Begin at the line below that has "At the r²SCAN+SOC" and stop after the line that has "According to PBEsol, hexagonal". Please restate only those lines, word for word.
[TASK INPUT — start]
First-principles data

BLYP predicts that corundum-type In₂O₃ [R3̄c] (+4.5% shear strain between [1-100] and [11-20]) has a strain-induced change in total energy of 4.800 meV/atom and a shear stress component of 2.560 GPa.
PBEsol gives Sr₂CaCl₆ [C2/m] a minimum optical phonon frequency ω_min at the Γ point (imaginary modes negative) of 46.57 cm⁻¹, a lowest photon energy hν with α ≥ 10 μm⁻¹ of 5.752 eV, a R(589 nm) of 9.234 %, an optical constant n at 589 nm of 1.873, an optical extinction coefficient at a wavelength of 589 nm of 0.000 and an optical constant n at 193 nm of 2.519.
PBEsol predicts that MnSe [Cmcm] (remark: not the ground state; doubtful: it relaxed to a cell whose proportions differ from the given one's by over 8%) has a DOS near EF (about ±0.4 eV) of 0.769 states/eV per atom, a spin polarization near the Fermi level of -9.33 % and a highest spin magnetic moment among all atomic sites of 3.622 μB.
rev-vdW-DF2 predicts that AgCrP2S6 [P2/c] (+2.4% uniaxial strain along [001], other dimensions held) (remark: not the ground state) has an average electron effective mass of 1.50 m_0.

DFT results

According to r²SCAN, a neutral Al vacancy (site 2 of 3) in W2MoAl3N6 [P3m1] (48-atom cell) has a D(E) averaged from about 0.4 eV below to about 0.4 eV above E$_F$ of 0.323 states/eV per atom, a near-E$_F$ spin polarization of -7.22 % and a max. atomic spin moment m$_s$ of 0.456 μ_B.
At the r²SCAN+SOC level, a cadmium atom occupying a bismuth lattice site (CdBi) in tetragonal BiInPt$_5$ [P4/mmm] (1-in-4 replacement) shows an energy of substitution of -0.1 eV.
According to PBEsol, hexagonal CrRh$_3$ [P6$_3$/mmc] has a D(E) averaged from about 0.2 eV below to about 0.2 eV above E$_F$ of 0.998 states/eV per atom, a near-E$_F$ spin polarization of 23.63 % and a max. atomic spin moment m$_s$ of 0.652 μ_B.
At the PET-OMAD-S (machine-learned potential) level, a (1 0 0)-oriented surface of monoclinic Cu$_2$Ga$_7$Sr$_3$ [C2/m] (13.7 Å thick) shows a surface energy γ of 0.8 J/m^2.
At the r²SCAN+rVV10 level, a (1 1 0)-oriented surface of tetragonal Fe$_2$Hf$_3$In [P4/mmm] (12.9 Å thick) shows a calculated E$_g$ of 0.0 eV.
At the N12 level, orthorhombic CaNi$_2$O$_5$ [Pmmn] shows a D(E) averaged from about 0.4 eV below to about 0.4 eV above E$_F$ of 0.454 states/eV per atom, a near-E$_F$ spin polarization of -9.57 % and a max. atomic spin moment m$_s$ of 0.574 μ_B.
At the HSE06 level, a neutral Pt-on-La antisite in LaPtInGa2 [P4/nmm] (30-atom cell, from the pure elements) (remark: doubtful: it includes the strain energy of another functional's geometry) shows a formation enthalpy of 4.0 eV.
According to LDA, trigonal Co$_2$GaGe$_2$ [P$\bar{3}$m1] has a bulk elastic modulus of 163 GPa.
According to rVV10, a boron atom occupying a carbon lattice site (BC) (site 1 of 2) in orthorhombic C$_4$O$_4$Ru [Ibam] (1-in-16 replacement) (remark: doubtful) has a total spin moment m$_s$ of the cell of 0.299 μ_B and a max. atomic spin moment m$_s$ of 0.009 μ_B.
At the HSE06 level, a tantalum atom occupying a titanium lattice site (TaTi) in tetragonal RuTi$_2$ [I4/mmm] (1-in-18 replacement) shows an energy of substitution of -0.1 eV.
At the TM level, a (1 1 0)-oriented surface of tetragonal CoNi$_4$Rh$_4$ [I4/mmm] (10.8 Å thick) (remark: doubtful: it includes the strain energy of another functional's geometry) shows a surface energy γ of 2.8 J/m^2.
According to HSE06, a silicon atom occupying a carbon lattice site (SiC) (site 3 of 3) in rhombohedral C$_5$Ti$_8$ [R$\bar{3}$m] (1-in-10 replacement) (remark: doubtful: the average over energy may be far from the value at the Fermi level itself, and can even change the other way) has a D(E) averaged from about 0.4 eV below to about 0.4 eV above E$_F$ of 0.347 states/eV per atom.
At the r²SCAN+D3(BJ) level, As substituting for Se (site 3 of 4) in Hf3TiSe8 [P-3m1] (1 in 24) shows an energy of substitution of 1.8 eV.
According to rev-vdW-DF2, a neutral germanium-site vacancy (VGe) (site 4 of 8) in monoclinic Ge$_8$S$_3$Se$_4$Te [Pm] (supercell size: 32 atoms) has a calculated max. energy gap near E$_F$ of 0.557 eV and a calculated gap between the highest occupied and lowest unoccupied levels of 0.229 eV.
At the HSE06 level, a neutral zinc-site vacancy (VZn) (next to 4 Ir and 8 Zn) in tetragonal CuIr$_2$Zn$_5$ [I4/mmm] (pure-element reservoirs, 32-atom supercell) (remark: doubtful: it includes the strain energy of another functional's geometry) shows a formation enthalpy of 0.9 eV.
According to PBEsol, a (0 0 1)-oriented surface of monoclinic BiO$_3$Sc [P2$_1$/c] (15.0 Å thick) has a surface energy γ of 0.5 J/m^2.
[TASK INPUT — finish]
[TASK INPUT — start]
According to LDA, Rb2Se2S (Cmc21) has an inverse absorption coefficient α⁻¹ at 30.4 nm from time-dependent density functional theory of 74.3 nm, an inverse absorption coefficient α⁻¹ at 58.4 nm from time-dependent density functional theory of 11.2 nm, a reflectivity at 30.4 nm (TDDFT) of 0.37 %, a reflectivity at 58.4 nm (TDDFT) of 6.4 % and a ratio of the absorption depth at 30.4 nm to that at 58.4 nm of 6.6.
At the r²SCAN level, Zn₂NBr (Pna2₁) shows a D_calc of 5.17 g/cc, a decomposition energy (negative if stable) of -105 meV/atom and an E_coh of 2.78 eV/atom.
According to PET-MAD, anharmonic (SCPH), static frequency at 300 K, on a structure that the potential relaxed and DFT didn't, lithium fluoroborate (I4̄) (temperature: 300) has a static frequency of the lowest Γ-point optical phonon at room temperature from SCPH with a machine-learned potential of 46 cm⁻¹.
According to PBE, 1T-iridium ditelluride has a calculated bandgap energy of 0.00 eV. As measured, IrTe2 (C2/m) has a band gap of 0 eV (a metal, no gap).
[TASK INPUT — finish]
SOLUTION:
At the r²SCAN+SOC level, a cadmium atom occupying a bismuth lattice site (CdBi) in tetragonal BiInPt$_5$ [P4/mmm] (1-in-4 replacement) shows an energy of substitution of -0.1 eV.
According to PBEsol, hexagonal CrRh$_3$ [P6$_3$/mmc] has a D(E) averaged from about 0.2 eV below to about 0.2 eV above E$_F$ of 0.998 states/eV per atom, a near-E$_F$ spin polarization of 23.63 % and a max. atomic spin moment m$_s$ of 0.652 μ_B.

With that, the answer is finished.